→ **Task objective**
According to the text on agency experience with GHG emission reduction strategies, how many of the interviewed agencies have put monitoring and evaluation programs in place?

***** Document section *****

The first realm of inquiry focused on the experience agencies had with the nine GHG emission reduction strategies identified for further research in Chapter 1, Section 1.3.3. Each agency was asked if they have implemented any of the nine strategies and, if so, if they have evaluated the effect of the approach on GHG emission volumes. The intent was to determine from empirical evidence which strategies may work best in practice.

 

2.1.1   Evaluation of Strategies

Surprisingly, although nearly all of the interviewed agencies have completed GHG inventories in the hopes of being able to best identify, pursue, and implement GHG reduction strategies, only two have put monitoring and evaluation programs in place. Both agencies are located in the Baltimore-Washington, DC area.

 

Metropolitan Washington Council of Governments

The Metropolitan Washington Council of Governments (MWCOG) is the only surveyed agency that has empirically measured the impact of any implemented GHG emission reduction strategy. An emissions monitoring program arose as a byproduct of MWCOG’s efforts toward meeting the conformity requirements of federal transportation and clean air mandates.

***** Study material *****

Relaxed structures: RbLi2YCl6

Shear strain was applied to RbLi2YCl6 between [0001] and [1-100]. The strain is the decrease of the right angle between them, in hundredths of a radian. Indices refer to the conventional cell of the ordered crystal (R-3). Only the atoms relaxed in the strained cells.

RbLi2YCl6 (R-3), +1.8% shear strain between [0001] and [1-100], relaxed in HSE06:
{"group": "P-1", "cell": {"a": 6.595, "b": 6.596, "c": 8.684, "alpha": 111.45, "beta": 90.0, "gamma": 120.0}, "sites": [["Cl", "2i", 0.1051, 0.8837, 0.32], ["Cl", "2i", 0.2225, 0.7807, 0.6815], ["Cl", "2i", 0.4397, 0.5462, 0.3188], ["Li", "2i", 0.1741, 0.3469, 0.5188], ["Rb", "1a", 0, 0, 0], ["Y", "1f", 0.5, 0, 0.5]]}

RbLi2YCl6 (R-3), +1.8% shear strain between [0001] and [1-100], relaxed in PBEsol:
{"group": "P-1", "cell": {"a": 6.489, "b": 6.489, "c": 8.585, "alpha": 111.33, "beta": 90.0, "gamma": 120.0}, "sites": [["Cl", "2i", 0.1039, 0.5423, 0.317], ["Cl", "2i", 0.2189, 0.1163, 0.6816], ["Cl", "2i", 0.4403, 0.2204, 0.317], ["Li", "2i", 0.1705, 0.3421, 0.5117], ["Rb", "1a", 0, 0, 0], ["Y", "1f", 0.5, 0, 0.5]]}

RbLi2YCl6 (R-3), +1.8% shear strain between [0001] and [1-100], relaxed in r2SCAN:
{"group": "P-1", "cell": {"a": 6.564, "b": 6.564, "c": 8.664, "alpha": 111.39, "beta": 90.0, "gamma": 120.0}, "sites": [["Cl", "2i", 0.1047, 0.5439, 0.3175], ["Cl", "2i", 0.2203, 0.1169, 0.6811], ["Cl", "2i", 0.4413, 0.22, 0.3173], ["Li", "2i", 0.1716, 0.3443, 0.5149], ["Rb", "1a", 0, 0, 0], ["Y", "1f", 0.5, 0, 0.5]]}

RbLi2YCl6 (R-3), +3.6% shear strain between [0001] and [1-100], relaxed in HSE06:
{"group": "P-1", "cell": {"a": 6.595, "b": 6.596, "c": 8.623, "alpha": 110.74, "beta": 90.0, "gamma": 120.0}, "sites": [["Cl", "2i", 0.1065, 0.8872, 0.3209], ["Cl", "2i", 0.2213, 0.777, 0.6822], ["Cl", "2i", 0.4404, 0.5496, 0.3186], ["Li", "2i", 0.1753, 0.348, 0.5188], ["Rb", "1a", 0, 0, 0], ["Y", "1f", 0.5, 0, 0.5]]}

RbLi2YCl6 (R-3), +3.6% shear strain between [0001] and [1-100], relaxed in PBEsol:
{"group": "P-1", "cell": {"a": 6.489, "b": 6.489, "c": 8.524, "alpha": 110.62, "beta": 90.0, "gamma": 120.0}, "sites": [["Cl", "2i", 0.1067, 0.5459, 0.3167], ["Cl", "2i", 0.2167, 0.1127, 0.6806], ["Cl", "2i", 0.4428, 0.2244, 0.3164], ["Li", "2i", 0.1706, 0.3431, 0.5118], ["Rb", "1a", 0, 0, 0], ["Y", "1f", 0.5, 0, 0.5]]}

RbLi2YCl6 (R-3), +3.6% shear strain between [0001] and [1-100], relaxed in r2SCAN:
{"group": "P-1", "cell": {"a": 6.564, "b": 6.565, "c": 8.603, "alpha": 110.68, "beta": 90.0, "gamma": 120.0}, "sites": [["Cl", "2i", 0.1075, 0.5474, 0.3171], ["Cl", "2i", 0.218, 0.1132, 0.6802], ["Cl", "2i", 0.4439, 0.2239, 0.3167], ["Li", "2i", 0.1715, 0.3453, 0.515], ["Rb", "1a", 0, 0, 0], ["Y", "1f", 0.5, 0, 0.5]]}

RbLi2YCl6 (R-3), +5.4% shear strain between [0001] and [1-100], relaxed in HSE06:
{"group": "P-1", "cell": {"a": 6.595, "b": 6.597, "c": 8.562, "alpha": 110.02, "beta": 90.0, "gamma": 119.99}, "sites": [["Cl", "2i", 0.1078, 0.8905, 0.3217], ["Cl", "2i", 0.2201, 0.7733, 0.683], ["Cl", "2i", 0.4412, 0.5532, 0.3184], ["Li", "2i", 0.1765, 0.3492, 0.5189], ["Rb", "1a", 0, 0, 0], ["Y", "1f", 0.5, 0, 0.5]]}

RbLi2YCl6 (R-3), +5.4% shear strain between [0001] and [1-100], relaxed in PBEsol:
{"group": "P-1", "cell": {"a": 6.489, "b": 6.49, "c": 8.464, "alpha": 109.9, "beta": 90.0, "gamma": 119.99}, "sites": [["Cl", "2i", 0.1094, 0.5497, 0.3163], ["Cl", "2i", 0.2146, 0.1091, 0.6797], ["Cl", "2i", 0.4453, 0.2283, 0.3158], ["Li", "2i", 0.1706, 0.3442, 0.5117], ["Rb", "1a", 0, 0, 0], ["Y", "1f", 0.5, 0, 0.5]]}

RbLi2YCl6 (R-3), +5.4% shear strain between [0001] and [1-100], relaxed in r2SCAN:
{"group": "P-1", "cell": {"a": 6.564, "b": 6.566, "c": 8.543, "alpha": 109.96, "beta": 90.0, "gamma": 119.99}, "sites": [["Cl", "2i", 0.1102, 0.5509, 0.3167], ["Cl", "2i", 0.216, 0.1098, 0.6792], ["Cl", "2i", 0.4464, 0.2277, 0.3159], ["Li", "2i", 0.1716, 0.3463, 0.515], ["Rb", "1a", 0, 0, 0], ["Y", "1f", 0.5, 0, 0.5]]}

*****
***** Study material *****

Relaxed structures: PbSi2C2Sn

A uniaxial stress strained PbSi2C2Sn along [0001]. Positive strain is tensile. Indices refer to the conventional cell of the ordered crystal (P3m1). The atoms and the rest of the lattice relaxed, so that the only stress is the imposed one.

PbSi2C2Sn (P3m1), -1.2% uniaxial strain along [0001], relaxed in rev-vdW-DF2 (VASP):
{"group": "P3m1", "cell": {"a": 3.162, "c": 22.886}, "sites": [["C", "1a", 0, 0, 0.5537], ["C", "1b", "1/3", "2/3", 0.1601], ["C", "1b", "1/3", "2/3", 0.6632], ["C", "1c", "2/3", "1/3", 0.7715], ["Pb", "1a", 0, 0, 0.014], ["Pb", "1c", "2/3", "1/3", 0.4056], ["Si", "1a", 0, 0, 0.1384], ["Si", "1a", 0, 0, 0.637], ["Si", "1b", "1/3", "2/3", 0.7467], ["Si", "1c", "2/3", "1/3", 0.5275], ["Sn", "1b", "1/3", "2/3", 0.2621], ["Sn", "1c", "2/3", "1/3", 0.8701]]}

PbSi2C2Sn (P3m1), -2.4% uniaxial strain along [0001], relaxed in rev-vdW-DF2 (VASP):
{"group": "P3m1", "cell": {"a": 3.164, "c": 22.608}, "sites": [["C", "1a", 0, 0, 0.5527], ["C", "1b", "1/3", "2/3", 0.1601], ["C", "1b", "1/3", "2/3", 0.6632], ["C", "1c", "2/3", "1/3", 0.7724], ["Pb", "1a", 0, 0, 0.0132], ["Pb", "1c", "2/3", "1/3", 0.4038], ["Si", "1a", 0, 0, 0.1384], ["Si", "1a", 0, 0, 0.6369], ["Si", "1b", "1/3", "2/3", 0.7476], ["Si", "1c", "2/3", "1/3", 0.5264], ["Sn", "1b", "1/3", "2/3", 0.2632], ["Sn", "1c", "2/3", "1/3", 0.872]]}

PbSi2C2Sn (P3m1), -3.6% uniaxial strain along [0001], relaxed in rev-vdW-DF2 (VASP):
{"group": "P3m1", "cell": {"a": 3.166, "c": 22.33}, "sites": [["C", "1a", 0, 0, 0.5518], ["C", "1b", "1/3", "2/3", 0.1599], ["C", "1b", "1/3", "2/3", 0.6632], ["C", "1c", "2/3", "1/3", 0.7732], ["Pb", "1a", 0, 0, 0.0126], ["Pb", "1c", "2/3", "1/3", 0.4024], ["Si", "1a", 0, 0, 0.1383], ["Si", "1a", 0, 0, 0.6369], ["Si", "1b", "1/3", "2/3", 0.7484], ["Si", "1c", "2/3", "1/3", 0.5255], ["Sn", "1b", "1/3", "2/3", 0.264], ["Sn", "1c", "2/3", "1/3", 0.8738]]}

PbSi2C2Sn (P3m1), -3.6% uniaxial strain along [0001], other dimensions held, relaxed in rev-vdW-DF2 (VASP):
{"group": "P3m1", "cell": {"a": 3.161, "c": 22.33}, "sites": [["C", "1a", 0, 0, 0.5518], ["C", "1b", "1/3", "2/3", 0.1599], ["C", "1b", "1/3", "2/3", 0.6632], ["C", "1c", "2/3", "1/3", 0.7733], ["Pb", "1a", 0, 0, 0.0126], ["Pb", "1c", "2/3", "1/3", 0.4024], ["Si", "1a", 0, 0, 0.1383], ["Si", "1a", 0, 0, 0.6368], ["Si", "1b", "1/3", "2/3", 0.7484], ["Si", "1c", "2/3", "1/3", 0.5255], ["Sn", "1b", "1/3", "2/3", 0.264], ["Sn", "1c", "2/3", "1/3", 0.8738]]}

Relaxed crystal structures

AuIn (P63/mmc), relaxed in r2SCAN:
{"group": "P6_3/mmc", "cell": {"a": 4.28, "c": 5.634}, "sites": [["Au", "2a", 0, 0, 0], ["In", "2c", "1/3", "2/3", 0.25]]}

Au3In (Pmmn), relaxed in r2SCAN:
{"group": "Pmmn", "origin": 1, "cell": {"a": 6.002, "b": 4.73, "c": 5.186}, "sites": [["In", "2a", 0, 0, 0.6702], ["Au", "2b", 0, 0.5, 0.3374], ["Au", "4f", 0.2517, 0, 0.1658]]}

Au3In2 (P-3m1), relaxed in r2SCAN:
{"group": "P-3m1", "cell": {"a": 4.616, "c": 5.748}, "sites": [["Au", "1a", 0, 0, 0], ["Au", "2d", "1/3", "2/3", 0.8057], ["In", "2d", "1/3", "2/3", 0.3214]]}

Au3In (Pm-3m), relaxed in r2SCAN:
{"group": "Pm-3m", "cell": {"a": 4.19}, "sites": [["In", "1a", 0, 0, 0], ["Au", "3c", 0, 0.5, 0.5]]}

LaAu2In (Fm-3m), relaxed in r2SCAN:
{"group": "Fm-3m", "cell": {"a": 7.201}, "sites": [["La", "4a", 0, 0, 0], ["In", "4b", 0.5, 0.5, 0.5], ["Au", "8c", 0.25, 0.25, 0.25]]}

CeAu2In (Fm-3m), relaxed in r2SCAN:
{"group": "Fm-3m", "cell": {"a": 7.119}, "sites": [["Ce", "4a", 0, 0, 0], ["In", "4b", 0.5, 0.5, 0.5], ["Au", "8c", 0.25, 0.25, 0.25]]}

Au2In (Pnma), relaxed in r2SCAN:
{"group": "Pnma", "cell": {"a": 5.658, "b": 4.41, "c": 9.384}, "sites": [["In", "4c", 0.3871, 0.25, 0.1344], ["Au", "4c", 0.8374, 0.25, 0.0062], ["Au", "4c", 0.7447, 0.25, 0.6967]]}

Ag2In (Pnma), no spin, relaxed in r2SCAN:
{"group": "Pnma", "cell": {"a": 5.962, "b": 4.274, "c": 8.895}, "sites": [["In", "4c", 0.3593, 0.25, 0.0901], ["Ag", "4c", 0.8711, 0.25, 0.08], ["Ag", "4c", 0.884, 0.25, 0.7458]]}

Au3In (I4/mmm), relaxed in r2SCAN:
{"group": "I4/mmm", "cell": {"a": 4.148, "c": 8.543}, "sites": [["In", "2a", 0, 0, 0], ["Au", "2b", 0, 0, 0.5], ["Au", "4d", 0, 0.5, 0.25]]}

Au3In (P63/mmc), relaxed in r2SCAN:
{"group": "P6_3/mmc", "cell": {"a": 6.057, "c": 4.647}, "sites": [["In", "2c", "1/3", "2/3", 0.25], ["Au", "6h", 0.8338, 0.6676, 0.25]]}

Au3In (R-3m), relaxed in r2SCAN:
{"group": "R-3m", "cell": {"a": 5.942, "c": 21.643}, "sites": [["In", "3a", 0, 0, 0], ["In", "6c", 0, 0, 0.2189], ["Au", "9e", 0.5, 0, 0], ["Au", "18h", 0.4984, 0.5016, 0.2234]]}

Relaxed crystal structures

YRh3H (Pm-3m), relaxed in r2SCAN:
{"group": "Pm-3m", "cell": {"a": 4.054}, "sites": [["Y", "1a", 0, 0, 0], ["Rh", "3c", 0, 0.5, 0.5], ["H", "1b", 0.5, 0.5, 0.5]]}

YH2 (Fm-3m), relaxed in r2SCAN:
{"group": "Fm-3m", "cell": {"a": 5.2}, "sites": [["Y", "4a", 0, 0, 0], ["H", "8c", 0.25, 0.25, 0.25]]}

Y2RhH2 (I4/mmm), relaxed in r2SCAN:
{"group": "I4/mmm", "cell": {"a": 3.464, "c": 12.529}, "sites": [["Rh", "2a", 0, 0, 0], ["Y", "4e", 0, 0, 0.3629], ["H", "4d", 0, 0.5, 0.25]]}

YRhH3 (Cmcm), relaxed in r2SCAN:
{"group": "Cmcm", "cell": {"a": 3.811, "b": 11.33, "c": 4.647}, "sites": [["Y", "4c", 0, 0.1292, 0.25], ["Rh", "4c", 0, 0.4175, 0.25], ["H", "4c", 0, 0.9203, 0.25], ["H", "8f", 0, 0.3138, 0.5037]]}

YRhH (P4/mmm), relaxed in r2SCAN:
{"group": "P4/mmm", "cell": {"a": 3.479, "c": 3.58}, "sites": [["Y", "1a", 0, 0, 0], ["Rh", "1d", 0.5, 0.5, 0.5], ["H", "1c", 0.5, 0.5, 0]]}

*****
***** Study material *****

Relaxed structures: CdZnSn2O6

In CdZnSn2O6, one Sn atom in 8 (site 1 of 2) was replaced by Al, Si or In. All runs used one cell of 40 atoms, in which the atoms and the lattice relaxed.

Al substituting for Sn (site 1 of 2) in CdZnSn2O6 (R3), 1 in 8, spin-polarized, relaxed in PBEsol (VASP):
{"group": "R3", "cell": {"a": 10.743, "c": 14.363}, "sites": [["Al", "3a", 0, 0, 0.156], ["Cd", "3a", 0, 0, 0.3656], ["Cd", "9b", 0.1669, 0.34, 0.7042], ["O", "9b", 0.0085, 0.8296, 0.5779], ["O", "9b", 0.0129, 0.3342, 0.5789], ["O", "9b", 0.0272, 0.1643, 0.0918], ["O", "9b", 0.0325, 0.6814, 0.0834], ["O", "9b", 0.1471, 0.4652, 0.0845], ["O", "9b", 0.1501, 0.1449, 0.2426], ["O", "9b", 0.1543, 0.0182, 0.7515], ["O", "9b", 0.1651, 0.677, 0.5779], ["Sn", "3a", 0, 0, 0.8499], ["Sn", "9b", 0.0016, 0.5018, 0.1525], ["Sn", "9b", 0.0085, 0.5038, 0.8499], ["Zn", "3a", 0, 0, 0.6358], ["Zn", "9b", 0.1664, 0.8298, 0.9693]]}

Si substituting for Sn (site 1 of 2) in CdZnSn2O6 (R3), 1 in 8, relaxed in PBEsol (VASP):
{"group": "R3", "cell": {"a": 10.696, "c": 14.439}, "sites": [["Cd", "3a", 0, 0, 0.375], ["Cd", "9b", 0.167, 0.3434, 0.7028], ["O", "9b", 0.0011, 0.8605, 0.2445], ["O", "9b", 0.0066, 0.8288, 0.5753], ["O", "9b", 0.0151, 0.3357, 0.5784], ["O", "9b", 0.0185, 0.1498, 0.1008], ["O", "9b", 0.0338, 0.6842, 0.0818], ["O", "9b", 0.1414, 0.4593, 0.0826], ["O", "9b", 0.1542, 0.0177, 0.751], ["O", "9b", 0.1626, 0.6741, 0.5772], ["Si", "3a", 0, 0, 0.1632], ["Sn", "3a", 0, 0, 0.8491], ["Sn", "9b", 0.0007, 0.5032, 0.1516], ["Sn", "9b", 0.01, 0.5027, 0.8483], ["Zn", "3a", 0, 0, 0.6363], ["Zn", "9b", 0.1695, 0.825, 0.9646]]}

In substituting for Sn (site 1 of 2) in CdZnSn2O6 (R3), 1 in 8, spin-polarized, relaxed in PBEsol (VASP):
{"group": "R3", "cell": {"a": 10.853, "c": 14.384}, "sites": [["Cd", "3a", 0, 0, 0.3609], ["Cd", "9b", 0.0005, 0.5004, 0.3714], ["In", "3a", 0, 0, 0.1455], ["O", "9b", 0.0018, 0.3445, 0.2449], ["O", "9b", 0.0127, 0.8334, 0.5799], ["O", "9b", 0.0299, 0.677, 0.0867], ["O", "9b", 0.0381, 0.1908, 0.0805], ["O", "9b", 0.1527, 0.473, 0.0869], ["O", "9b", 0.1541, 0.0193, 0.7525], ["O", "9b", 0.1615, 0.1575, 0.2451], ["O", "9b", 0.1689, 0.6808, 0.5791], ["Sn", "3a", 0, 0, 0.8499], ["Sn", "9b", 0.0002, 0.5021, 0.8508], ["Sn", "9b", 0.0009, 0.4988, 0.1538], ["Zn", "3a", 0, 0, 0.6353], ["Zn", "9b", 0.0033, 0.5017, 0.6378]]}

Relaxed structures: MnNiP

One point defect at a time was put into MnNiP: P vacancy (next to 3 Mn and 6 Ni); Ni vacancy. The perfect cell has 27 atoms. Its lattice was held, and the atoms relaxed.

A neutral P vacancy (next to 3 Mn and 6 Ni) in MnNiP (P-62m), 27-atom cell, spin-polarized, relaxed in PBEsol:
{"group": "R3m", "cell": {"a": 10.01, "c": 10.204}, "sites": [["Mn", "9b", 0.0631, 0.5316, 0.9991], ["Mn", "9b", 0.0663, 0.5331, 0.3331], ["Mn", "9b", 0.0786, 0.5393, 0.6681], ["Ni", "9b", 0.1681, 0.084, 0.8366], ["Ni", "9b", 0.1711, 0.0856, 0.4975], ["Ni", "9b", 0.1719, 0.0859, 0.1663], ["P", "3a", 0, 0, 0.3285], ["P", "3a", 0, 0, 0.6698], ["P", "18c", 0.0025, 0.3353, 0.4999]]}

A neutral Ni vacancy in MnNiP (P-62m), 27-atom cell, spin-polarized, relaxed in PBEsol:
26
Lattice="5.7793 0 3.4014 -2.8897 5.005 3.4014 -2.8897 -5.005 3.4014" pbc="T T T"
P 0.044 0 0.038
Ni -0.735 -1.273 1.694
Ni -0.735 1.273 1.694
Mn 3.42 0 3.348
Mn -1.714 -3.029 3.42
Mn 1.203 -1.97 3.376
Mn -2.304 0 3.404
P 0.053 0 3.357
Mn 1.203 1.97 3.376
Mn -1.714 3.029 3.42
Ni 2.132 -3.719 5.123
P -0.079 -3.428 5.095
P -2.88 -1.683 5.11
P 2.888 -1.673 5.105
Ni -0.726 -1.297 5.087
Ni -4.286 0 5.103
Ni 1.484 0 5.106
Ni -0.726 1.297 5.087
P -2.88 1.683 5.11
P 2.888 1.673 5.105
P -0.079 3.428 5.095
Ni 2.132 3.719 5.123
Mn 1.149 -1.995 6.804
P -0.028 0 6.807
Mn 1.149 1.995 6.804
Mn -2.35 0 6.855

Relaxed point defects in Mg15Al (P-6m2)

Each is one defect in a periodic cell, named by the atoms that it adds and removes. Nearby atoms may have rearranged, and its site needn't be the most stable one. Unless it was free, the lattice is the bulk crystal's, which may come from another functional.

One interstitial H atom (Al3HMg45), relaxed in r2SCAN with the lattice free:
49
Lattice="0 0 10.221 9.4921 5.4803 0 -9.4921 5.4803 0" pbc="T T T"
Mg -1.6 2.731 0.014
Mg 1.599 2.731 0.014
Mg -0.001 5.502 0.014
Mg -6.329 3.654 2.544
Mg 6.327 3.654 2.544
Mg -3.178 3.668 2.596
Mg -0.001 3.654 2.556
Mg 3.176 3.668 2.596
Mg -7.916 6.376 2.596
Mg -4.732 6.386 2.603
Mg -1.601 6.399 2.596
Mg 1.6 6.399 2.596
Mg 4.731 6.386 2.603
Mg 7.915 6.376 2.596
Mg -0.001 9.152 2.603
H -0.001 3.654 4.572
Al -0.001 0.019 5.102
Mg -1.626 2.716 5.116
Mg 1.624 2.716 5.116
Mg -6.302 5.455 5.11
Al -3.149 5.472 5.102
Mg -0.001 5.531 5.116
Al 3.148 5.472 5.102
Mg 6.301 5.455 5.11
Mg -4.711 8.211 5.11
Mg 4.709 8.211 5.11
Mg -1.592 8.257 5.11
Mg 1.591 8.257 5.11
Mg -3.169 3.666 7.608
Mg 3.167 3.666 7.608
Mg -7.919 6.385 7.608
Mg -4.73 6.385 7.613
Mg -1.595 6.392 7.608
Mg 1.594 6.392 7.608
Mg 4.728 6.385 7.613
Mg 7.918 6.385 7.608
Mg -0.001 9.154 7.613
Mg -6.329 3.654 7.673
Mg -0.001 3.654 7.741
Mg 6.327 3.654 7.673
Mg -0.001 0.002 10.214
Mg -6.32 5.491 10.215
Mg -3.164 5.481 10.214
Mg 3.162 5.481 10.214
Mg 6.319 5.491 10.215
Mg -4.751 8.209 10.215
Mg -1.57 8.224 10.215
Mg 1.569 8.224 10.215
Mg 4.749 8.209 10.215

*****

→ **Response to the task**
Only two.